▶ _TASK TO CARRY OUT_
Each line below should be copied exactly as it stands.

▶ _DATA FOR PROCESSING_
+ + +

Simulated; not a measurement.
{"formula": "La5InSn3", "space_group": "P6_3/mcm", "property": "electric field gradients and quadrupole couplings", "method": {"name": "r²SCAN", "program": "dft", "known_error": "In our tests on 74 crystals, none a known magnet or with a U, 83 quadrupole couplings lay typically 10% from the measured ones, but small ones can be far off, and in four salts with nearly degenerate d orbitals Fe's Mössbauer splittings were mostly 1.6 to 3 times too large."}, "notes": ["The gradients are for atoms at rest. Vzz is the tensor's principal value of largest size. A coupling is the size of eQVzz/h, for the isotope's tabulated quadrupole moment Q (Stone, IAEA, INDC(NDS)-0833, 2021). A site's number counts its element's sites in the structure's order.", "Spin–orbit coupling is left out, which can move the gradients at and beside In and Sn. In our tests it moved some heavy elements' by next to nothing, and Bi's in Bi₂Se₃ by over half.", "The gradients are those of the magnetic state, whose order, uneven filling of the orbitals or slight distortion can give a site a gradient or an asymmetry that the structure's symmetry forbids. Where it makes a site's atoms differ, the largest is given. An NQR line leaves out the hyperfine field of that order, which would split it.", "The remaining notes are on the crystal's structure and ground state.", "r²SCAN can give a metal moments that are too large, or that the real one lacks, and can choose the wrong order."], "caution": "Some of these results are doubtful; see the notes after them.", "structure": {"cell": {"a": 9.848, "c": 6.896}, "sites": [["La", "4d", "1/3", "2/3", 0], ["La", "6g", 0.2834, 0, 0.25], ["In", "2b", 0, 0, 0], ["Sn", "6g", 0.6287, 0, 0.25]], "relaxed_in": "r²SCAN", "starting_structure": "a calculated one from the Alexandria database"}, "values": {"sites": {"La1": {"Vzz_1e21_V_per_m2": 10.2, "asymmetry": 0.0, "isotope": "139La", "quadrupole_coupling_size_MHz": 50.8, "highest_NQR_line_MHz": 10.9}, "La2": {"Vzz_1e21_V_per_m2": 2.89, "asymmetry": 0.16, "isotope": "139La", "quadrupole_coupling_size_MHz": 14.4, "highest_NQR_line_MHz": 3.08}, "In": {"Vzz_1e21_V_per_m2": -3.91, "asymmetry": 0.0, "Vzz_axis": "along c (towards a neighbouring In)", "isotope": "115In", "quadrupole_coupling_size_MHz": 73.0, "highest_NQR_line_MHz": 12.2}, "Sn": {"Vzz_1e21_V_per_m2": -7.38, "asymmetry": 0.0}}}, "ground_state": {"method": "r²SCAN", "program": "dft", "energy_above_hull_meV_per_atom": 77, "magnetic_order": "ferromagnetic"}, "notes_on_the_results": {"notes": ["By Löwdin's projections, In's p orbital along the axis of Vzz holds 0.67 electrons, and the two across it 0.65 each on average. These counts move charge from anions to cations, so they compare only between sites with like neighbours, and to about 0.03 electron. In our tests an imbalance of under 0.2 electron followed the gradient poorly.", "At La1, La2 and Sn, a coarser mesh of k-points may change the gradient by up to a quarter, or by 0.04 × 10²¹ V/m² where it is small."]}, "run_times": {"this_property": ["r²SCAN single point with electric field gradients, 2 runs (18 atoms, spin-polarised): 82 s (175 k-points) and 2.2 min (441 k-points) on 16 vCPUs (Intel Xeon).", "r²SCAN single point (18 atoms, 252 k-points, spin-polarised): 2.2 min on 16 vCPUs (Intel Xeon).", "Together these used 93 vCPU-minutes."]}}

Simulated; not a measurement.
{"formula": "Pd2Zn3In", "space_group": "P6/mmm", "property": "Bader charges", "method": {"name": "r²SCAN, with Bader's analysis of the density", "program": "our DFT code", "known_error": "In our tests on over 100 crystals, our DFT code's and VASP's mean charges of an element differed by 0.01 e in the median, and by about 0.3 e at most, in perchlorates, where our DFT code's match a calculation with all the electrons."}, "notes": ["A Bader charge is not an oxidation state: in a salt it's usually smaller, and in an alloy it also counts how the atoms share the space.", "Our own script averages the atoms' charges, and gives any maximum of the density on a bond between two like atoms of a non-metal or metalloid to those atoms.", "Electrons between the atoms, as in an electride, count as an atom's unless the density has a maximum there."], "structure": {"cell": {"a": 5.077, "c": 4.338}, "sites": [["Pd", "2c", "1/3", "2/3", 0], ["Zn", "3g", 0.5, 0, 0.5], ["In", "1a", 0, 0, 0]], "relaxed_in": "r²SCAN", "starting_structure": "a calculated one from the Alexandria database"}, "values": {"mean_charges_e": {"Pd": -0.6, "Zn": 0.21, "In": 0.56}, "mean_basin_volumes_Å3": {"Pd": 17.7, "Zn": 13.7, "In": 20.4}}, "ground_state": {"method": "r²SCAN", "program": "our DFT code", "energy_above_hull_meV_per_atom": 100, "magnetic_order": "none"}, "run_times": {"this_property": ["Our DFT code, r²SCAN single point with Bader charges (6 atoms, 1,200 k-points): 15 s on 4 vCPUs (AMD EPYC)."]}}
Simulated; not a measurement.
{"formula": "Y4AuSe2S", "space_group": "P2/m", "property": "Bader charges", "method": {"name": "r²SCAN, with Bader's analysis of the density", "program": "our DFT code", "known_error": "In our tests on over 100 crystals, our DFT code's and VASP's mean charges of an element differed by 0.01 e in the median, and by about 0.3 e at most, in perchlorates, where our DFT code's match a calculation with all the electrons."}, "notes": ["A Bader charge is not an oxidation state: in a salt it's usually smaller, and in an alloy it also counts how the atoms share the space.", "Our own script averages the atoms' charges, and gives any maximum of the density on a bond between two like atoms of a non-metal or metalloid to those atoms.", "Electrons between the atoms, as in an electride, count as an atom's unless the density has a maximum there.", "The values leave out spin–orbit coupling."], "structure": {"cell": {"a": 7.128, "b": 3.986, "c": 7.139, "beta": 108.79}, "sites": [["Y", "2m", 0.2383, 0, 0.7441], ["Y", "2n", 0.2399, 0.5, 0.2474], ["Au", "1a", 0, 0, 0], ["Se", "1e", 0.5, 0.5, 0], ["Se", "1g", 0.5, 0, 0.5], ["S", "1f", 0, 0.5, 0.5]], "relaxed_in": "r²SCAN", "starting_structure": "a calculated one from the Alexandria database"}, "values": {"mean_charges_e": {"Y": 1.76, "Au": -2.27, "Se": -1.56, "S": -1.66}, "mean_basin_volumes_Å3": {"Y": 15.8, "Au": 35.8, "Se": 32.1, "S": 28.7}}, "ground_state": {"method": "r²SCAN", "program": "our DFT code", "energy_above_hull_meV_per_atom": 30, "magnetic_order": "none"}, "run_times": {"this_property": ["Our DFT code, r²SCAN single point with Bader charges (8 atoms, 432 k-points): 14 s on 16 vCPUs (AMD EPYC)."]}}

+ + +

▶ _FINISHED EXERCISE_
Simulated; not a measurement.
{"formula": "La5InSn3", "space_group": "P6_3/mcm", "property": "electric field gradients and quadrupole couplings", "method": {"name": "r²SCAN", "program": "dft", "known_error": "In our tests on 74 crystals, none a known magnet or with a U, 83 quadrupole couplings lay typically 10% from the measured ones, but small ones can be far off, and in four salts with nearly degenerate d orbitals Fe's Mössbauer splittings were mostly 1.6 to 3 times too large."}, "notes": ["The gradients are for atoms at rest. Vzz is the tensor's principal value of largest size. A coupling is the size of eQVzz/h, for the isotope's tabulated quadrupole moment Q (Stone, IAEA, INDC(NDS)-0833, 2021). A site's number counts its element's sites in the structure's order.", "Spin–orbit coupling is left out, which can move the gradients at and beside In and Sn. In our tests it moved some heavy elements' by next to nothing, and Bi's in Bi₂Se₃ by over half.", "The gradients are those of the magnetic state, whose order, uneven filling of the orbitals or slight distortion can give a site a gradient or an asymmetry that the structure's symmetry forbids. Where it makes a site's atoms differ, the largest is given. An NQR line leaves out the hyperfine field of that order, which would split it.", "The remaining notes are on the crystal's structure and ground state.", "r²SCAN can give a metal moments that are too large, or that the real one lacks, and can choose the wrong order."], "caution": "Some of these results are doubtful; see the notes after them.", "structure": {"cell": {"a": 9.848, "c": 6.896}, "sites": [["La", "4d", "1/3", "2/3", 0], ["La", "6g", 0.2834, 0, 0.25], ["In", "2b", 0, 0, 0], ["Sn", "6g", 0.6287, 0, 0.25]], "relaxed_in": "r²SCAN", "starting_structure": "a calculated one from the Alexandria database"}, "values": {"sites": {"La1": {"Vzz_1e21_V_per_m2": 10.2, "asymmetry": 0.0, "isotope": "139La", "quadrupole_coupling_size_MHz": 50.8, "highest_NQR_line_MHz": 10.9}, "La2": {"Vzz_1e21_V_per_m2": 2.89, "asymmetry": 0.16, "isotope": "139La", "quadrupole_coupling_size_MHz": 14.4, "highest_NQR_line_MHz": 3.08}, "In": {"Vzz_1e21_V_per_m2": -3.91, "asymmetry": 0.0, "Vzz_axis": "along c (towards a neighbouring In)", "isotope": "115In", "quadrupole_coupling_size_MHz": 73.0, "highest_NQR_line_MHz": 12.2}, "Sn": {"Vzz_1e21_V_per_m2": -7.38, "asymmetry": 0.0}}}, "ground_state": {"method": "r²SCAN", "program": "dft", "energy_above_hull_meV_per_atom": 77, "magnetic_order": "ferromagnetic"}, "notes_on_the_results": {"notes": ["By Löwdin's projections, In's p orbital along the axis of Vzz holds 0.67 electrons, and the two across it 0.65 each on average. These counts move charge from anions to cations, so they compare only between sites with like neighbours, and to about 0.03 electron. In our tests an imbalance of under 0.2 electron followed the gradient poorly.", "At La1, La2 and Sn, a coarser mesh of k-points may change the gradient by up to a quarter, or by 0.04 × 10²¹ V/m² where it is small."]}, "run_times": {"this_property": ["r²SCAN single point with electric field gradients, 2 runs (18 atoms, spin-polarised): 82 s (175 k-points) and 2.2 min (441 k-points) on 16 vCPUs (Intel Xeon).", "r²SCAN single point (18 atoms, 252 k-points, spin-polarised): 2.2 min on 16 vCPUs (Intel Xeon).", "Together these used 93 vCPU-minutes."]}}

Simulated; not a measurement.
{"formula": "Pd2Zn3In", "space_group": "P6/mmm", "property": "Bader charges", "method": {"name": "r²SCAN, with Bader's analysis of the density", "program": "our DFT code", "known_error": "In our tests on over 100 crystals, our DFT code's and VASP's mean charges of an element differed by 0.01 e in the median, and by about 0.3 e at most, in perchlorates, where our DFT code's match a calculation with all the electrons."}, "notes": ["A Bader charge is not an oxidation state: in a salt it's usually smaller, and in an alloy it also counts how the atoms share the space.", "Our own script averages the atoms' charges, and gives any maximum of the density on a bond between two like atoms of a non-metal or metalloid to those atoms.", "Electrons between the atoms, as in an electride, count as an atom's unless the density has a maximum there."], "structure": {"cell": {"a": 5.077, "c": 4.338}, "sites": [["Pd", "2c", "1/3", "2/3", 0], ["Zn", "3g", 0.5, 0, 0.5], ["In", "1a", 0, 0, 0]], "relaxed_in": "r²SCAN", "starting_structure": "a calculated one from the Alexandria database"}, "values": {"mean_charges_e": {"Pd": -0.6, "Zn": 0.21, "In": 0.56}, "mean_basin_volumes_Å3": {"Pd": 17.7, "Zn": 13.7, "In": 20.4}}, "ground_state": {"method": "r²SCAN", "program": "our DFT code", "energy_above_hull_meV_per_atom": 100, "magnetic_order": "none"}, "run_times": {"this_property": ["Our DFT code, r²SCAN single point with Bader charges (6 atoms, 1,200 k-points): 15 s on 4 vCPUs (AMD EPYC)."]}}
Simulated; not a measurement.
{"formula": "Y4AuSe2S", "space_group": "P2/m", "property": "Bader charges", "method": {"name": "r²SCAN, with Bader's analysis of the density", "program": "our DFT code", "known_error": "In our tests on over 100 crystals, our DFT code's and VASP's mean charges of an element differed by 0.01 e in the median, and by about 0.3 e at most, in perchlorates, where our DFT code's match a calculation with all the electrons."}, "notes": ["A Bader charge is not an oxidation state: in a salt it's usually smaller, and in an alloy it also counts how the atoms share the space.", "Our own script averages the atoms' charges, and gives any maximum of the density on a bond between two like atoms of a non-metal or metalloid to those atoms.", "Electrons between the atoms, as in an electride, count as an atom's unless the density has a maximum there.", "The values leave out spin–orbit coupling."], "structure": {"cell": {"a": 7.128, "b": 3.986, "c": 7.139, "beta": 108.79}, "sites": [["Y", "2m", 0.2383, 0, 0.7441], ["Y", "2n", 0.2399, 0.5, 0.2474], ["Au", "1a", 0, 0, 0], ["Se", "1e", 0.5, 0.5, 0], ["Se", "1g", 0.5, 0, 0.5], ["S", "1f", 0, 0.5, 0.5]], "relaxed_in": "r²SCAN", "starting_structure": "a calculated one from the Alexandria database"}, "values": {"mean_charges_e": {"Y": 1.76, "Au": -2.27, "Se": -1.56, "S": -1.66}, "mean_basin_volumes_Å3": {"Y": 15.8, "Au": 35.8, "Se": 32.1, "S": 28.7}}, "ground_state": {"method": "r²SCAN", "program": "our DFT code", "energy_above_hull_meV_per_atom": 30, "magnetic_order": "none"}, "run_times": {"this_property": ["Our DFT code, r²SCAN single point with Bader charges (8 atoms, 432 k-points): 14 s on 16 vCPUs (AMD EPYC)."]}}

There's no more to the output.